Jadé Fadojutimi. A Permeable Existence, 2022. Acrylic, oil and oil pastels on canvas, 190 x 170 cm. Photo: Michael Brzezinski. Courtesy: Jadé Fadojutimi.

Green is a healing colour for Fadojutimi and in How to Protect a Smile, painted with light-sensitive paint, she wonders: “What does the colour green mean in the dawn of global warming in relationship to every colour we hope to see and treasure in the world? As the seasons change, they remind us that change is here. So how do you protect your smile as green turns to orange and orange turns to brown?” This reference to global warming and change is a reminder that Fadojutimi’s exploration and expression of identity in her painting is not self-contained but infinitely connected through relationships to people, places, histories and geographies. This is a permeable existence. In the painting of that name, A Permeable Existence, there is darkness, an underworld or undergrowth. Small areas of impasto paint spill raggedly over the top and bottom edges of this painting, perhaps drawing attention to the undergrowth of our own lives. Yet I feel Fadojutimi’s work is more hopeful than this.

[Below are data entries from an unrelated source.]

Q: What does r2SCAN+rVV10 give for CrTi₃ZrN₅ (I4mm, tetragonal) (-0.8% (001) biaxial strain)?
A: The DOS within ~0.2 eV of E_F is 0.347 states/eV per atom, the spin polarization near E_F is -9.54 % and the maximum site-projected spin moment is 2.239 μ_B.

Task: estimate the DFT-PBEsol result for ThCr2Si2-type BaRu₂As₂ (-2.25% (001) biaxial strain).
Answer: DOS within ~0.2 eV of E_F 0.438 states/eV per atom

Task: estimate the DFT-PBE result for CsBiO₃ (Pm-3m, cubic) (remark: doubtful).
Answer: DOS within ~0.2 eV of E_F 0.575 states/eV per atom

Q: What does rSCAN give for CrB-type HfAl?
A: The DOS within ~0.2 eV of E_F is 0.518 states/eV per atom and the Fermi velocity averaged over the Fermi surface is 5.157 10⁵ m/s.

Task: estimate the WC result for Al₂Cu (C2/m, monoclinic).
Answer: DOS within ~0.2 eV of E_F 0.306 states/eV per atom

Q: What does optB86b-vdW give for V2Te3 (R-3) (-2% biaxial strain in the (0001) plane)?
A: The DOS within ~0.2 eV of E_F is 1.095 states/eV per atom, the spin polarization near E_F is 76.36 % and the maximum site-projected spin moment is 1.966 μ_B.

Q: What does DFT (LDA) give for CoNi2Cu2 (R3m) (at 10 GPa)?
A: The DOS within ~0.2 eV of E_F is 0.931 states/eV per atom, the spin polarization near E_F is -49.65 % and the maximum site-projected spin moment is 1.432 μ_B.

Jadé Fadojutimi. Autumn, summer, spring and winter... don’t forget to colour in between the lines darling, 2022. Acrylic, oil and oil pastels on canvas, 190 x 170 cm. Photo: Michael Brzezinski. Courtesy: Jadé Fadojutimi.
 

These vital paintings let in the light and the artist was so keen on getting more light into the gallery that she had a wall removed to expose a window behind it. Beyond the window, Wakefield’s Chantry Chapel of St Mary the Virgin, built in the 14th century, stands as a reminder of longevity, the staying power and continued relevance of art and architecture. David Chipperfield’s building for the Hepworth Wakefield opened in 2011, and Fadojutimi’s work in the collection was acquired in 2020. Two years on, this exhibition begins to outline her position more clearly. In years to come, Fadojutimi will surely have a well-earned place alongside Hepworth, Nicholson and others in the history of British landscape painting and in the Hepworth Wakefield collection.